In addition, consider partitioning of the fact table. Many database platforms support table partitioning. Partitioning can only be setup on the E table (storing the compressed requests, see 2.1.3.7) of an InfoCube in the BW system before any data has been loaded into the InfoCube. Currently partitioning by calendar month or fiscal period is possible. Another concept of partitioning on a logical level is available in BW: MultiCubes. Setting up a cube as MultiCube enables you to read from and load into smaller cubes in parallel, thus improving performance. More information on MultiCubes is available in the methodology paper “ Multi-Dimensional Modeling with BW”.
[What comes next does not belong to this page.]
Compound; Symmetry; System; Functional; Remark; Highest zone-center phonon frequency [cm-1]
bismuth oxysulfide; P3̄m1; -1% biaxial strain in the (0001) plane; SOGGA11; without LO-TO splitting; 376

Furthermore keep the number of key figures to a minimum. Avoid storing values that can be calculated. For example, instead ofstoring the average price,store quantity and revenue. The average price can be calculated in the query (revenue/quantity).

2.1.2.4 Dimension tables

Each InfoCube may have up to 16 dimensions. There are 3 default dimensions: time, unit, and package. This leaves a maximum of 13 user defined dimensions. Possible dimensions could be: customer, order, date, and material. A maximum of 248 characteristics can be defined in each dimension.

A dimension should be defined in such a way that each row in a dimension table has several corresponding rows in the fact table.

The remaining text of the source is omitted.